The first contention is that there was error in the refusal of the court to submit the appellant's special issue numbered A, inquiring whether the cattle would have arrived at Fort Worth but for appellee's request that they be unloaded at Baird. P. S. F. R. Co. v. Harp (Tex.Civ.App.)
It is true that the evidence is sharply conflicting upon the issue of delay, and the appellee's testimony as to the time when the shipment reached and left Sweetwater varies considerably from that of the appellant's employees. But plaintiff was with the shipment continuously from Seagraves until it reached Baird, and this conflict has been settled by the verdict of the jury. The jury found that the appellants did not use ordinary care and diligence in transporting the cattle from Sweetwater to Fort Worth; that appellee was not guilty of contributory negligence; that the cattle suffered unusual shrinkage in weight by reason of the appellant's negligence, fixing the amount of shrinkage at 25 pounds per head over and above the usual and ordinary shrinkage incident to a shipment under such conditions. They found that there was decline in the market from Monday until Tuesday, when the cattle were sold, of 25 cents per hundredweight.

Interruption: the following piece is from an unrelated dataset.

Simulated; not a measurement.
{"formula": "La6AsP2S3", "space_group": "C2/m", "property": "relaxed structure and formation energy", "method": {"name": "r²SCAN+rVV10", "program": "dft", "known_error": "On compounds with a large volume per atom in our tests, it missed measured formation enthalpies by 0.06 eV per atom and volumes by 1.7% on average. Its competing phases and elements may have used one too. Put on one zero, their energies agreed within 0.13 meV per atom in nine of ten, but about one magnetic run in fifty ended in another state."}, "notes": ["A learned potential took the relaxation's first steps, and DFT finished it. No distortion of lower symmetry was looked for, except any that an order of spins or orbitals brings, so the crystal may be unstable against one.", "The hull is built from a list of measured and predicted phases of these elements, in the same method. Most of those were relaxed by a learned potential and then loosely by DFT, which in a few left the potential's cell as it was.", "The states at the Fermi level are averaged over about 0.1 eV.", "A label such as La1 counts that element's sites, in the structure's order.", "Our list of phases has no other structure of this formula, so none was compared."], "structure": {"cell": {"a": 18.416, "b": 4.235, "c": 8.451, "beta": 102.91}, "sites": [["La", "4i", 0.1678, 0, 0.0881], ["La", "4i", 0.1681, 0, 0.5806], ["La", "4i", 0.4984, 0, 0.7469], ["As", "2a", 0, 0, 0], ["P", "4i", 0.3331, 0, 0.6664], ["S", "2c", 0, 0, 0.5], ["S", "4i", 0.334, 0, 0.1667]], "relaxed_in": "r²SCAN+rVV10", "before_relaxation": {"source": "a calculated one from the Alexandria database", "space_group": "C2/m", "cell": {"a": 18.468, "b": 4.244, "c": 8.459, "beta": 103.09}, "sites": [["La", "4i", 0.168, 0, 0.0887], ["La", "4i", 0.1682, 0, 0.58], ["La", "4i", 0.4983, 0, 0.7463], ["As", "2a", 0, 0, 0], ["P", "4i", 0.3331, 0, 0.6665], ["S", "2c", 0, 0, 0.5], ["S", "4i", 0.334, 0, 0.1668]]}}, "values": {"formation_energy_eV_per_atom": -2.19, "energy_above_hull_meV_per_atom": 2, "cohesive_energy_eV_per_atom": 5.92, "band_gap_eV": 0.0, "states_at_fermi_level_per_eV_per_atom": 0.36, "unenhanced_sommerfeld_coefficient_mJ_per_K2_per_mol_of_atoms": 0.84, "density_g_per_cm3": 5.51, "volume_Å3_per_atom": 26.77, "magnetic_order": "none", "dimensions_of_bonding": 3, "is_polar": false, "nearest_neighbours_Å": {"La–P": 2.96, "La–S": 2.98, "La–As": 3.0}, "neighbours": {"La1": "2 P at 2.97 Å, 3 S (1 at 2.98 and 2 at 3.01 Å) and 1 As at 3.01 Å [LaP₂S₃As octahedron]", "La2": "3 P (1 at 2.96 and 2 at 2.97 Å) and 3 S (2 at 3.01 and 1 at 3.02 Å) [LaP₃S₃ octahedron]", "La3": "1 P at 2.97 Å, 3 S (2 at 2.98 and 1 at 3.01 Å) and 2 As at 3.00 Å [LaPS₃As₂ octahedron]", "As": "6 La (4 at 3.00 and 2 at 3.01 Å)", "P": "6 La (1 at 2.96 and 5 at 2.97 Å)", "S1 and S2": "6 La at 2.98 to 3.02 Å"}, "lowest_mixture_of_other_formulas": [{"formula": "La2PS", "space_group": "R-3m", "share_of_atoms": 0.5, "formation_energy_eV_per_atom": -2.199, "structure_is_by_analogy": true}, {"formula": "La3As2S", "space_group": "Immm", "share_of_atoms": 0.25, "formation_energy_eV_per_atom": -2.078, "structure_is_from": "Alexandria"}, {"formula": "La3PS2", "space_group": "Immm", "share_of_atoms": 0.25, "formation_energy_eV_per_atom": -2.296, "structure_is_from": "Alexandria"}], "energy_above_that_mixture_meV_per_atom": 2}, "notes_on_the_results": {"notes": ["Through its 1 As, 2 P and 3 S, La1 shares edges with 12 La, and corners with 6 La (La–P/S/As–La 179 to 180°). Through its 3 P and 3 S, La2 shares edges with 12 La, and corners with 6 La (La–P/S–La 179 to 180°). Through its 2 As, 1 P and 3 S, La3 shares edges with 12 La, and corners with 6 La (La–P/S/As–La 179 to 180°).", "The formation energy is relative to double hcp La, grey As, black P (measured enthalpies usually start from red P or else from white P, which lies higher) and orthorhombic S₈.", "No lower state came from starting with parallel spins."]}, "run_times": {"relaxation_and_ground_state": ["The learned potential PET-MAD, first guess at the structure, which DFT may not use (12 atoms): 10 s on 4 vCPUs (Intel Xeon).", "r²SCAN+rVV10 single point (12 atoms, 36 k-points, spin-polarised): 24 s on 4 vCPUs (AMD EPYC).", "r²SCAN+rVV10 single point, 4 runs (12 atoms): from 9 s (120 k-points, light settings) to 20 s (288 k-points) on 16 vCPUs (AMD EPYC), summing to 54 s.", "r²SCAN+rVV10 relaxation (12 atoms, 135 k-points, 4 steps): 16 s on 16 vCPUs (AMD EPYC).", "r²SCAN+rVV10 single point with band energies (12 atoms, 162 k-points, bands at 225 k-points): 23 s on 16 vCPUs (AMD EPYC).", "Together these used 27 vCPU-minutes."]}}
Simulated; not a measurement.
{"material": "amorphous Si₅₀La₃₉P₁₁ oxide", "nominal_atomic_percent": {"La": 13.64, "O": 65.03, "P": 3.85, "Si": 17.48}, "how_its_cells_were_made": "The learned potential PET-MAD-S 1.6 cooled 6 melts of about 103 atoms (starting temperature 3700 to 4100 K) at 81 to 91 K/ps, with its pressure corrected to DFT's, to 45% of their starting temperature, and then to 300 K in a few ps. VASP, in r²SCAN+rVV10 without spin, then relaxed each glass's atoms and volume at 0 K. Springs kept the hot anions from pairing. So fast a quench leaves more disorder than a real glass has, and the composition may really crystallise or unmix.", "cell": "Number 2 of 6. One cell's values scatter about the glass's.", "atoms_in_the_cell": {"La": 14, "O": 67, "P": 4, "Si": 18}, "structure": {"method": "A learned potential's quench, last relaxed in r²SCAN+rVV10 by our DFT code.", "cubic_cell_side_angstrom": 11.29, "positions_angstrom": {"La": [[1.02, 1.44, 11.19], [5.54, 3.43, 7.33], [3.56, 10.47, 6.44], [3.41, 6.34, 2.28], [9.45, 1.81, 3.66], [4.41, 10.6, 2.13], [11.08, 10.33, 6.14], [8.14, 6.49, 9.28], [9.02, 10.12, 0.49], [10.76, 6.79, 4.37], [5.72, 7.38, 5.57], [8.32, 5.37, 1.75], [2.53, 4.66, 5.7], [8.89, 1.66, 8.7]], "O": [[7.61, 3.55, 9.44], [10.36, 0.93, 1.26], [1.46, 10.91, 1.93], [8.9, 3.06, 1.53], [4.59, 5.62, 4.26], [2.77, 8.63, 1.54], [8.29, 11.03, 5.31], [8.84, 3.37, 5.27], [6.37, 9.35, 1.57], [10.7, 3.63, 7.77], [4.43, 8.45, 7.39], [1.26, 10.41, 8.09], [0.47, 8.46, 9.43], [11.26, 8.7, 1.08], [0.34, 5.57, 6.2], [8.27, 0.98, 11.03], [7.61, 10.68, 7.86], [2.81, 11.26, 4.15], [5.72, 1.77, 9.85], [1.71, 8.94, 5.9], [10.27, 2.49, 10.47], [10.79, 6.25, 2.09], [1.23, 2.72, 5.91], [1.78, 1.97, 2.71], [5.36, 6.8, 9.28], [8.77, 10.71, 2.81], [3.2, 3.63, 7.92], [7.16, 8.91, 3.93], [11.1, 3.46, 3.28], [8.38, 7.95, 1.93], [10.68, 10.74, 9.83], [4.67, 3.26, 5.22], [4.12, 1.92, 0.76], [5.79, 10.55, 5.86], [7.04, 1.58, 6.87], [8.18, 8.99, 9.62], [1.08, 8.86, 3.45], [1.22, 1.9, 8.4], [2.1, 4.43, 3.18], [0.43, 5.86, 8.81], [9.71, 8.93, 4.67], [1.99, 6.74, 4.39], [1.05, 3.57, 1.03], [6.82, 5.88, 11.21], [9.63, 9.25, 7.58], [4.6, 10.88, 11.1], [4.1, 6.02, 0.25], [10.46, 1.21, 6.94], [3.84, 8.61, 4.27], [9.39, 5.88, 7.57], [5.22, 4.29, 9.9], [2.74, 7.1, 9.05], [6.41, 3.17, 0.71], [3.13, 1.6, 9.84], [9.67, 6.78, 11.11], [5.83, 1.21, 2.57], [1.09, 6.66, 11.19], [1.7, 10.39, 10.59], [4.69, 3.71, 2.54], [6.13, 7.04, 2.67], [3.83, 1.22, 7.41], [7.38, 8.16, 7.41], [6.88, 5.15, 6.15], [4.26, 5.95, 7.05], [0.1, 0.43, 4.16], [8.65, 5.84, 4.18], [6.86, 4.13, 3.76]], "P": [[8.21, 9.24, 8.1], [1.13, 3.44, 2.54], [6.98, 8.27, 2.44], [0.73, 10.03, 9.48]], "Si": [[6.35, 3.2, 10.38], [2.26, 8.32, 4.52], [5.33, 2.45, 1.73], [4.12, 7.09, 8.2], [0.27, 2.39, 7.12], [5.32, 5.8, 10.59], [1.5, 0.5, 3.39], [10.99, 7.04, 0.7], [1.34, 9.26, 1.86], [2.84, 2.12, 8.29], [7.91, 4.62, 5.0], [8.52, 9.87, 4.14], [5.23, 4.15, 4.01], [10.84, 5.25, 7.57], [7.05, 0.06, 6.39], [4.45, 1.08, 10.65], [9.38, 1.97, 0.45], [1.24, 7.0, 9.6]]}}, "density": {"method": "The volume that VASP's r²SCAN+rVV10 gave after the learned potential's quench.", "known_error": "It was 4% from the measured density (root mean square) in 45 oxide glasses and dense films.", "g_per_cm3": 4.21}, "thermal_conductivity": {"method": "Calculated by the harmonic theory of Allen and Feldman, in r²SCAN+rVV10 without spin, by our plane-wave PAW DFT code. That relaxed the cell's atoms again at its volume, to 0.003 eV/Å, and found its force constants by perturbation theory, at 500 eV and Γ. They were interpolated to 4×4×4 wavevectors, with the long-ranged forces of the Born charges. A mode's diffusivity sums its couplings to the others by the heat flux, and we gave that sum's delta function a Gaussian's standard deviation of 1.2 meV, which is four spacings of the lower half of the modes. The modes have Bose–Einstein statistics, and the structure is frozen at every temperature. Anharmonicity, the long free paths of sound waves, any electrons' heat and a film's interfaces are left out.", "known_error": "It usually reads low, and it failed its check on films. For about 55 bulk oxide glasses at room temperature, it gave a median 0.8 of the measured value, and 0.65 to 1.1 for eight in ten. About a quarter of those were measured as diffusivities, which we multiplied by our own heat capacities. For 19 oxide and nitride films the median was 0.8 too, but that range was 0.5 to 1.6, and it predicted the changes between one laboratory's films no better than assuming none. In–Zn and In–Ga–Zn oxides read 0.45 to 0.75, and no oxide of Hf or Zr could be checked. Other temperatures are nearly unchecked, and the cold values can be much lower still, as Si₃N₄'s was at 100 K.", "at_300_k_w_per_m_k": 0.544, "along_x_y_and_z_at_300_k_w_per_m_k": [0.508, 0.537, 0.587], "by_temperature_w_per_m_k": {"100 K": 0.32, "150 K": 0.409, "200 K": 0.469, "250 K": 0.512, "300 K": 0.544, "400 K": 0.59, "500 K": 0.619, "600 K": 0.638}}, "dielectric_response": {"method": "Perturbation theory in r²SCAN+rVV10 by our DFT code, on a shifted 2×2×2 mesh, with the ions' part from the harmonic modes at Γ. One soft mode can dominate that part in a cell.", "known_error": "These weren't themselves checked against measurements. In 356 oxide cells both constants were a median 2% above those of a method in VASP, whose static constant erred by about 25% against measured oxides. That one was 1.6 to 1.8 times too high for five of nine films with much La or Zr, and only 0.4 to 0.6 of the four highest measured constants, those of Nb₂O₅, SrTa₂O₆, LaLuO₃ and a bismuth borate.", "electronic_dielectric_constant": 3.04, "static_dielectric_constant": 11.7, "mean_born_charges_e": {"La": 4.04, "O": -1.92, "P": 3.55, "Si": 3.22}}, "run_times": ["r²SCAN+rVV10 relaxation, perturbation theory with a field and Allen–Feldman sums in our DFT code (103 atoms): 543 s on 16 vCPUs (AMD EPYC)."]}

Upon the issue of rough handling the appellee testified that his cattle reached Sweetwater about 3 o'clock on the morning of September 19th, and after being switched around a good while they were delivered to the Texas Pacific Railway Company about 6 o'clock a. m., which was about daylight; that several times during the day he asked members of the train crew what time they would leave and if he would have time to get something to eat, and was told on every *Page 216 occasion that they would be ready to leave right away; that he stood around until about 2 o'clock, when his cattle were still being switched; the cattle were shown to have been in a damaged condition when they reached Fort Worth; that "they were in extremely bad shape, skinned all over and bruised." He said that he did not get anything to eat until 2 or 3 o'clock and that the train crew were still working until after 4 o'clock in the evening, when they left about 4:30. His oral testimony, together with other evidence of the skinned, bruised condition of the cattle when they reached Fort Worth is sufficient to sustain the finding of the jury. Without discussing the numerous propositions, most of which relate to the special defense above stated, suffice it to say that we think the evidence is sufficient to support the verdict upon each issue.
We find no reversible error, and the judgment is affirmed.